On Tue, Mar 25, 2014 at 12:51 PM, Mikael Abrahamsson <swmike@swm.pp.se>wrote:
On Tue, 25 Mar 2014, John Levine wrote:
It says a lot about the state of the art that people are still making uninformed guesses like this, non ironically.
I have repeatedly tried to get people interested in methods of making it possible for ISPs to publish their "per-customer" allocation size, so far without any success. Most of the time I seem to get "we did it a certain way for IPv4, it works, we don't want to change it" from people.

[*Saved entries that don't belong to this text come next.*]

Computed values

Calculations on a neutral Ga vacancy in ordered In0.25Ga0.25Al0.5N (P-42m) (32-site supercell) with DFT (r2SCAN) yield a mean outward relaxation of the nearest neighbours around the defect of 0.266 Å and a maximum host-atom displacement of 0.279 Å.
Calculations on InGaPSb (Cm) with DFT-PBEsol yield a formation energy from the elements of -0.11 eV atom⁻¹.
Calculations on anti-CdI2-type Ag2F with DFT-PBE yield a near-Fermi-level density of states (DOS, window half-width ≈ 0.2 eV) of 0.119 states/eV per atom.
Calculations on Ca3Ag3SbPAs (P-6) with PBE0 (remark: doubtful: it includes the strain energy of another functional's geometry) yield an alloy formation enthalpy from the P31m parent compounds Ca3Ag3P2As and Ca3Ag3Sb2As of 11.46 meV per atom.
Calculations on an In substitutional on Zn (site 2 of 2) in ordered Mg0.25Zn0.75O (I-42m) (1 out of 12) with DFT (r2SCAN) (remark: doubtful: it includes the strain energy of another functional's geometry) yield a substitutional energy of 1.17 eV.
With DFT-PBEsol, we obtain for CaNi2Si (P63/mmc) a volume of 16.4 A^3/atom. Measurements on it find a volume of 17.16 Å³/atom (diffraction).
With r2SCAN+SOC, we obtain for the (111) L12 TiPt3 surface (Pm-3m) (d_slab = 13.5 Å) an electron work function of 5.30 eV. As measured, it has a work function of 5.02 eV (single crystal, (111) face, ultraviolet photoelectron spectroscopy).
Calculations on ordered AlP0.2As0.6Sb0.2 (R3m) with PET-MAD-S 1.6 (machine-learned potential) yield a formation energy from the elements of -0.53 eV atom⁻¹.
With DFT (r2SCAN), we obtain for WMoS4 (P-6m2) (under -3% of biaxial strain in the (0001) plane) a theoretical largest spacing between adjacent energy levels near the Fermi level of 0.997 eV and a theoretical electronic gap between occupied and empty levels of 0.997 eV. Experimentally, unstrained WMoS4 (alloy, P63/mmc) has a band gap of 1.4 eV (photoluminescence at ambient conditions).
Calculations on a (100) film of AgCuIn4 (about 10 Å thick) with PW91 (remark: doubtful) yield a near-Fermi-level density of states (DOS, window half-width ≈ 0.2 eV) of 0.490 states/eV per atom.
Calculations on TaSiC2 (P63mc) with PET-MAD-S 1.6 (machine-learned potential) yield a G_Hill of 93.31 GPa, a Hill-averaged Young's modulus of 243.3 GPa, a c11 of 352.4 GPa, a c12 of 94.56 GPa, a c13 of 161.1 GPa and a c33 of 323.7 GPa.
Calculations on the (010) ordered Sn0.5Si0.5O2 surface (Cmmm) (d_slab = 15.9 Å) with DFT (LDA) yield an E_vac − E_VBM of 7.42 eV.
With PET-MAD-S 1.6 (machine-learned potential), we obtain for fcc Sc a bulk elastic modulus of 45 GPa. Experiment gives Sc (hexagonal, P63/mmc) a bulk modulus of 56.6 GPa.
Calculations on the (001) rock-salt RbF surface (d_slab = 17.2 Å) with PBE+D3(BJ) yield a theoretical smallest valence-to-conduction band gap at the same k-point of 4.882 eV. Experiment gives bulk RbF (NaCl structure, Fm-3m) a band gap of 10.3 eV.
Calculations on the (010) surface of YNbO4 (P2/c) (10.8 Å film) with PBE0@PBE yield a theoretical VBM–CBM gap of 5.94 eV. Measurements on bulk YNbO4 (C2/c) find a band gap of 4.4 eV (transmittance).
Calculations on the (010) LiSr2Ge3 surface (Pnnm) (d_slab = 17.6 Å) with DFT (r2SCAN) yield a near-Fermi-level density of states (DOS, window half-width ≈ 0.2 eV) of 0.178 states/eV per atom.
Calculations on the (11-20) InGaAlAs3 surface (P3m1) (d_slab = 8.2 Å) with DFT-PBEsol yield an E_vac − E_VBM of 5.12 eV.
Calculations on a neutral N interstitial in GeSi2N4 (Imma) (28-atom cell, from the pure elements) with DFT-PBE yield a defect formation energy of 5.14 eV.
Calculations on MgSnCdZnO4 (Pmmm) with PBE+U yield a theoretical VBM–CBM gap of 0.00 eV.
Calculations on the neutral W self-interstitial in K2PtCl6-type Rb2WCl6 (36-site supercell) with r2SCAN+SOC (remark: doubtful: the average over energy may be far from the value at the Fermi level itself, and can even change the other way) yield a near-Fermi-level density of states (DOS, window half-width ≈ 0.4 eV) of 0.600 states/eV per atom.
Calculations on MnFeCo (I4mm) with DFT (r2SCAN) yield a net magnetic moment μ of 2.36 μB/atom.
With PET-OMat-S (machine-learned potential), we obtain for the (001) MnFeGe2 surface (P21) (d_slab = 9.4 Å) an E_surf of 1.40 J/m².
Calculations on a Be substitutional on Al in ordered In0.5Al0.5P0.5Sb0.5 (R3m) (14.3% Be doping) with DFT-PBEsol yield a theoretical electronic gap between occupied and empty levels of 0.000 eV.
With HSE06@PBE, we obtain for a sheet of MgZnBr4 (C2/m) (2 layers) a theoretical VBM–CBM gap of 4.67 eV.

[snip] I would suggest the formation of an "IPv6 SMTP Server operator's club," with a system for enrolling certain IP address source ranges as "Active mail servers", active IP addresses and SMTP domain names under the authority of a member. And certain internet domain names as "Active SMTP domains" authorized to originate mail for specific SMTP servers. And some agreed upon operational policies, such as implementation of TLS using a certificate signed by the CA or a recognized SMTP club.... appropriate processing of abuse requests, and prompt administrator attention in the event of an abuse complaint or other mail issue. With replacement of de-facto default accept with de-facto default deny. E.g. If you didn't bother joining one of the whitelisting clubs we subscribe to and enrolling your mail server. The expectation should become "Nobody on the internet is going to accept mail from you" Spam was a major problem with IPv4..... With IPv6 we have an opportunity to set expectations that allow us to eliminate ad-hoc dedicated SMTP servers friendly to spammers, as an internet phenomenon.
IPv6 changes things. Lots of things. There will be a lot of work to catch up. It's too bad that the part of the ecosystem that fights spam have woken up so late.